Exercise prompt: Once the line with "PBE+U | 2.850 | - |" is found in the entries below, repeat it and each following line exactly, up to and including the line with "- CrAg₂O₂ in". Add no other lines.

The data:
According to r2SCAN+rVV10, O3Rb2Sn2(01-15) (No. 166) has a surface energy of 0.55 J/m2. According to DFT-r2SCAN, AlHfZn (No. 74) has a density of 9.07 g/cm³, an energy above competing phases of -6 meV/atom, a cohesive energy of 4.24 eV/atom and a states at Fermi level of 0.51 per eV per atom. At the DFT-HSE06 level, GaO6Sc3 (No. 148) shows a least vertical distance from the electrons' band to the next, near its edge, in HSE06, up to 5 eV of 0.15 eV. At the DFT-r2SCAN level, BaIn(010) (No. 63) shows a surface energy of 0.38 J/m2. At the DFT-r2SCAN level, an isolated Mo impurity in ordered Ta0.5Nb0.5C (No. 166) shows a heat of solution of Mo of 0.24 eV, a heat of solution of Mo at saturation of 0.56 eV and a change of volume by one atom of Mo of -1.7 Å³. According to r2SCAN+U, MgNiO2 (No. 123) has a magnetic moment of 0.00 μB/atom. At the DFT-HSE06 level, BiS3Sc (No. 161) shows a calculated band gap of 2.43 eV. According to r2SCANh, Al2CuMg28NaO32 (No. 65) has a formation energy of -2.90 eV/atom. At the DFT-HSE06 level, CaO4ScY (No. 62) shows a calculated band gap of 5.21 eV. According to DFT-HSE06, CaNb3O6 (No. 71) has a calculated least direct gap of 0.53 eV, a calculated band gap with spin-orbit coupling of 0.50 eV, a density of 5.70 g/cm³ and an energy above competing phases of 23 meV/atom. According to r2SCAN+rVV10, Cs2F5Sb (No. 63) has a magnetic moment of 0.00 μB/atom. According to DFT-r2SCAN, GePd3Sr4 (No. 38) has a magnetic moment of 0.00 μB/atom. According to r2SCAN+rVV10, the (001) surface of SnBrF (P4/nmm) (remark: the crystal distorts in a learned potential) has a semilocal electron affinity of 4.64 eV and a semilocal ionisation energy of 6.83 eV. According to r2SCANh, Li2Nb4O11 (No. 15) has a magnetic moment of 0.00 μB/atom. According to r2SCAN+U, Mo2O13V4 (No. 12) has a density of 4.31 g/cm³ and a states at Fermi level of 0.23 per eV per atom. According to DFT-r2SCAN, CaThRh4 (F-43m) has a bulk modulus of 159 GPa. According to r2SCAN+rVV10, Cu4IS3 (No. 31) has a density of 5.18 g/cm³, an energy above competing phases of 25 meV/atom, a cohesive energy of 3.65 eV/atom and a states at Fermi level of 0.74 per eV per atom. At the DFT-HSE06 level, patronite S4V shows a calculated band gap of 2.47 eV. In experiments on S4V (C2/c), the band gap is 1.0 eV (approximate). At the DFT-HSE06 level, ordered BaZr0.75Ti0.25O3 (No. 229) shows a calculated band gap of 4.17 eV. According to r2SCAN+rVV10, Ba2SnTe3 (P-3m1) has a volume of 39.4 Å³/atom. At the DFT-r2SCAN level, CoCu (No. 156) shows a shear modulus of 76 GPa and a Young's modulus of 200 GPa. At the DFT-HSE06 level, ordered Mg0.25Hg0.25Zn0.5Se (No. 82) shows a calculated least direct gap of 1.92 eV and a calculated band gap with spin-orbit coupling of 1.79 eV. According to DFT-r2SCAN, the (041) surface of Sc5Rh2Al4 (Pbam) has a work function of 3.71 eV. At the DFT-r2SCAN level, B2 CoTi (No. 221) shows an elongation of the equilibrium shape of 1, a flatness of the equilibrium shape of 1, a mean surface energy of the equilibrium shape of 2.345 J/m², a formation energy of a 5 nm particle of -0.155 eV per atom and a sphericity of the equilibrium shape of 0.93.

| crystal | space group | system | method | largest single-site spin moment (m_max) [μ_B] | observed |
|---|---|---|---|---|---|
| MnNaO4Si | #62 | - | r²SCAN | 3.770 | - |
| C2Ni3Ta6V3 | #44 | - | PBE | 0.000 | - |
| FeCl2 | C2/m | on the lattice of MnCl2 | optB86b-vdW | 3.499 | unstrained FeCl2 (hexagonal, R-3m): ordered moment 4.4 μB (for Fe, neutron diffraction) |
| CaCo4O8Sr | #44 | - | PBE+U | 2.850 | - |
| CdMn2Te4Zn | #6 | - | PBE | 4.302 | - |
| CuF2 | - | two-dimensional structure, on the lattice of AgF2 | rSCAN | 0.755 | - |
| RbNiSiO4 | Pna21 | - | r²SCAN | 2.000 | - |
| INdO | #129 | - | r²SCAN | 2.712 | - |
- HfS₂ in #11: DFT-r2SCAN formation energy -1.7 eV/atom
- ZnCaBaP₂ in #36: r2SCAN+rVV10 formation energy -1.2 eV/atom
- CrAg₂O₂ in #164: r2SCAN+U formation energy -1.3 eV/atom
- Na2CrO4 in Cmcm: DFT-r2SCAN formation energy -2.1 eV/atom; vs measured: formation enthalpy = -1342.2 kJ/mol (298 K)
- Cu3VSeS3 in R3m: DFT-r2SCAN formation energy -0.7 eV/atom
- SnHf₃Sr₄O₁₂ in #2: DFT-r2SCAN formation energy -3.4 eV/atom
- ZnMgSe₂ in #160: r2SCAN+rVV10 formation energy -1.1 eV/atom
- TlBS₃ in #14: DFT-r2SCAN formation energy -0.5 eV/atom
- Al₂K₃As₃ in #11: r2SCAN+rVV10 formation energy -0.7 eV/atom
- SiSe2 in P21/c: r2SCAN+rVV10 formation energy -0.5 eV/atom; vs measured: SiSe2 (Ibam): formation enthalpy = -180 kJ/mol (298 K, thermochemical tables)
- TaTiSr₃O₇ in #44: r2SCAN+U formation energy -3.3 eV/atom
- InBiSe₂ in #160: r2SCAN+rVV10 formation energy -0.4 eV/atom
- GdCrTeO6 in P-31c: r2SCAN+U formation energy -2.4 eV/atom
- Cr₂ScRbO₈ in #12: DFT-r2SCAN formation energy -2.4 eV/atom
- LuNaS₂ in #166: DFT-r2SCAN formation energy -2.1 eV/atom
- Mg2AsN3 in Cmc21: DFT-r2SCAN formation energy -0.7 eV/atom
- Mg₃As₂ in #206: DFT-r2SCAN formation energy -0.8 eV/atom; vs measured: formation enthalpy = -421 kJ/mol, or -0.873 eV/atom (cubic)
- SrBa₅Te₆ in #12: r2SCAN+rVV10 formation energy -2.1 eV/atom
- Na₃SbO₄ in #13: DFT-r2SCAN formation energy -1.8 eV/atom; vs measured: Na3SbO4 (phase not stated): formation enthalpy = -1.878 eV/atom
- monoclinic TiLi₂O₃: DFT-r2SCAN formation energy -2.9 eV/atom; vs measured: formation enthalpy = -1671 kJ/mol (298.15 K, National Bureau of Standards selected value)
- PtCuLa₄Ba₂O₁₀ in #65: DFT-r2SCAN formation energy -2.9 eV/atom
- orthorhombic NiGe in #62: DFT-r2SCAN formation energy -0.3 eV/atom
- TaInNi₂O₆ in #146: r2SCAN+U formation energy -2.1 eV/atom
- RbNiCl3 in P63/mmc: r2SCAN+U formation energy -1.6 eV/atom
- Ta₃O₆N in #8: DFT-r2SCAN formation energy -2.8 eV/atom
- RhYTe in #216: DFT-r2SCAN formation energy -1.2 eV/atom
- CuDyBaTe₃ in #63: r2SCAN+rVV10 formation energy -1.5 eV/atom
- Nb3S4 in P63/m: DFT-r2SCAN formation energy -1.3 eV/atom
- pyrochroite Mn(OH)2 in P-3m1: r2SCAN+U+rVV10 formation energy -1.5 eV/atom; vs measured: formation enthalpy = -695.4 kJ/mol (298 K, precipitate)
- YB2C in Pbam: DFT-r2SCAN formation energy -0.6 eV/atom
- blue gold (In₂Au): DFT-r2SCAN formation energy -0.3 eV/atom; vs measured: formation enthalpy = -18 kcal/mol, or -0.26 eV/atom (298.15 K)
- V₄Bi₆SrO₂₀ in #2: DFT-r2SCAN formation energy -2.1 eV/atom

Written solution:
| CaCo4O8Sr | #44 | - | PBE+U | 2.850 | - |
| CdMn2Te4Zn | #6 | - | PBE | 4.302 | - |
| CuF2 | - | two-dimensional structure, on the lattice of AgF2 | rSCAN | 0.755 | - |
| RbNiSiO4 | Pna21 | - | r²SCAN | 2.000 | - |
| INdO | #129 | - | r²SCAN | 2.712 | - |
- HfS₂ in #11: DFT-r2SCAN formation energy -1.7 eV/atom
- ZnCaBaP₂ in #36: r2SCAN+rVV10 formation energy -1.2 eV/atom
- CrAg₂O₂ in #164: r2SCAN+U formation energy -1.3 eV/atom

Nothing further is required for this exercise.